■ **Instructions to follow**: Using the column on the BJP's pro-women image, name the two communities in Manipur whose psychological divide is described as hard to heal anytime soon.

■ **Text under study**:
****************

Distantly Close | Can BJP rebuild its dented pro-women image?

By Vinod Sharma
Aug 02, 2023 06:34 PM IST

From the absence of discussion in the Houses on Manipur to the appearance of latitude to WFI chief Brijbhushan Singh, the ruling party must speak up

Events over the past weeks have not presented our democratic institutions or the state of democracy in good light. In the throes of a violent societal breakdown, the northeastern state of Manipur was at the centre of it all; its communal fabric was torn asunder by a deeply adversarial conflagration. Despite the Supreme Court’s firm intervention, it’ll be hard to heal anytime soon the psychological divide between the Kuki and Meitei communities that paralysed the state administration on account of mob attacks and gun battles that have raged for weeks.

The BJP’s outreach to women has been dented due to issues ranging from Manipur to the WFI chief Brijbhushan Singh(HT Photo) PREMIUM
The BJP’s outreach to women has been dented due to issues ranging from Manipur to the WFI chief Brijbhushan Singh(HT Photo)

Even as the rest of the country coped with distressing video clips of a rapacious mob humiliating and sexually violating Kuki women, there was scant evidence of justice getting delivered elsewhere to those constituting over 48% of our population. All too suddenly, the ruling dispensation’s “Beti Bachao” call seemed reduced to an empty slogan.

Amid the outrage over Manipur, two influential politicians and a self-styled guru got relief from the courts. One got bail, the other came out on parole and a third was discharged of serious charges primarily on account of poor investigations and witnesses turning hostile. The common strand in these cases was alleged harassment and sexual exploitation of women.

****************

■ **Dataset section**:
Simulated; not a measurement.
{"formula": "Ta2Pt9Ag", "space_group": "P4/mmm", "property": "relaxed structure and formation energy", "method": {"name": "r²SCAN", "program": "our DFT code", "known_error": "On alloys and other crystals with few anions or none in our tests, it missed measured formation enthalpies by 0.05 eV per atom and volumes by 1.5% on average. Its competing phases and elements may have used any of our builds. Put on one zero, their energies agreed within 0.13 meV per atom in nine of ten, but about one magnetic run in fifty ended in another state."}, "notes": ["A learned potential took the relaxation's first steps, and DFT finished it. No distortion of lower symmetry was looked for, except any that an order of spins or orbitals brings, so the crystal may be unstable against one.", "The values with spin–orbit coupling rest on a further run, with no atom moved. All the others leave it out. In our tests on six compounds, our DFT code and VASP differed by 0.01 eV per atom on average in the coupling's effect on the formation energy.", "The hull is built from a list of measured and predicted phases of these elements, in the same method. Most of those were relaxed by a learned potential and then loosely by DFT, which in a few left the potential's cell as it was.", "In our tests the cohesive energies of 22 transition metals missed by 0.4 eV per atom on average, and a compound carries its elements' errors in proportion.", "The states at the Fermi level are averaged over about 0.1 eV.", "A label such as Pt1 counts that element's sites, in the structure's order.", "The formation energy is relative to bcc Ta, fcc Pt and fcc Ag.", "Our list of phases has no other structure of this formula, so none was compared."], "values": {"formation_energy_eV_per_atom": -0.563, "energy_above_hull_meV_per_atom": 0, "cohesive_energy_eV_per_atom": 6.39, "band_gap_eV": 0.0, "states_at_fermi_level_per_eV_per_atom": 0.41, "unenhanced_sommerfeld_coefficient_mJ_per_K2_per_mol_of_atoms": 0.98, "density_g_per_cm3": 19.68, "volume_Å3_per_atom": 15.65, "magnetic_order": "none", "formation_energy_with_spin_orbit_eV_per_atom": -0.543, "band_gap_with_spin_orbit_eV": 0.0, "states_at_fermi_level_with_spin_orbit_per_eV_per_atom": 0.44, "dimensions_of_bonding": 3, "is_polar": false, "nearest_neighbours_Å": {"Ta–Pt": 2.68, "Pt–Pt": 2.77, "Pt–Ag": 2.82}, "neighbours": {"Ta": "12 Pt (4 at 2.68, 4 at 2.82 and 4 at 2.87 Å) [cuboctahedron]", "Pt1": "4 Ag at 2.82 Å and 8 Pt at 2.87 Å [cuboctahedron]", "Pt2": "8 Pt (4 at 2.77 and 4 at 2.82 Å) and 4 Ta at 2.87 Å [cuboctahedron]", "Pt3": "8 Pt at 2.77 Å and 4 Ta at 2.82 Å [cuboctahedron]", "Pt4": "2 Ta at 2.68 Å, 8 Pt (2 at 2.77, 4 at 2.82 and 2 at 2.87 Å) and 2 Ag at 2.87 Å [cuboctahedron]", "Ag": "12 Pt (4 at 2.82 and 8 at 2.87 Å) [cuboctahedron]"}, "shortest_distances_of_other_pairs_Å": {"Ta–Ag": 3.85, "Ta–Ta": 3.98, "Ag–Ag": 3.98}, "lowest_mixture_of_other_formulas": [{"formula": "TaPt6Ag", "space_group": "P4/mmm", "share_of_atoms": 0.667, "formation_energy_eV_per_atom": -0.46, "structure_is_by_analogy": true}, {"formula": "TaPt3", "space_group": "P2_1/m", "share_of_atoms": 0.333, "formation_energy_eV_per_atom": -0.769, "structure_is_from": "the Materials Project"}], "energy_above_that_mixture_meV_per_atom": -1}, "structure": {"cell": {"a": 3.984, "c": 11.829}, "sites": [["Ta", "2g", 0, 0, 0.3252], ["Pt", "1c", 0.5, 0.5, 0], ["Pt", "2e", 0, 0.5, 0.5], ["Pt", "2h", 0.5, 0.5, 0.3374], ["Pt", "4i", 0, 0.5, 0.1742], ["Ag", "1a", 0, 0, 0]], "relaxed_in": "r²SCAN", "before_relaxation": {"source": "a calculated one from the Alexandria database", "space_group": "P4/mmm", "cell": {"a": 4.008, "c": 11.952}, "sites": [["Ta", "2g", 0, 0, 0.3258], ["Pt", "1c", 0.5, 0.5, 0], ["Pt", "2e", 0, 0.5, 0.5], ["Pt", "2h", 0.5, 0.5, 0.3376], ["Pt", "4i", 0, 0.5, 0.1747], ["Ag", "1a", 0, 0, 0]]}}, "notes_on_the_results": {"notes": ["No lower state came from starting with parallel or opposed spins."]}, "run_times": {"relaxation_and_ground_state": ["The learned potential PET-MAD, first guess at the structure, which DFT may not use (12 atoms): 13 s on 4 vCPUs (AMD EPYC).", "Our DFT code, r²SCAN single point, 9 runs (12 atoms): from 12 s (243 k-points, light settings) to 29 s (243 k-points, spin-polarised, light settings) on 4 vCPUs (AMD EPYC), summing to 2.8 min.", "Our DFT code, r²SCAN single point, 3 runs (24 atoms, spin-polarised, light settings): from 14 s (100 k-points) to 20 s (128 k-points) on 16 vCPUs (AMD EPYC), summing to 48 s.", "Our DFT code, r²SCAN relaxation, 2 runs (12 atoms, 5 steps): 10 s (196 k-points) and 15 s (486 k-points) on 16 vCPUs (AMD EPYC).", "Our DFT code, r²SCAN single point with band energies (12 atoms, 256 k-points, bands at 126 k-points): 14 s on 16 vCPUs (AMD EPYC).", "Our DFT code, r²SCAN single point with density of states (12 atoms, 150 k-points, 1,200-point k-mesh for the density of states): 12 s on 16 vCPUs (AMD EPYC).", "Our DFT code, r²SCAN+SOC single point with density of states (12 atoms, 150 k-points, 1,200-point k-mesh for the density of states): 36 s on 16 vCPUs (AMD EPYC).", "Together these used 48 vCPU-minutes."]}}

****************

■ **Exercise result**: The Kuki and Meitei communities.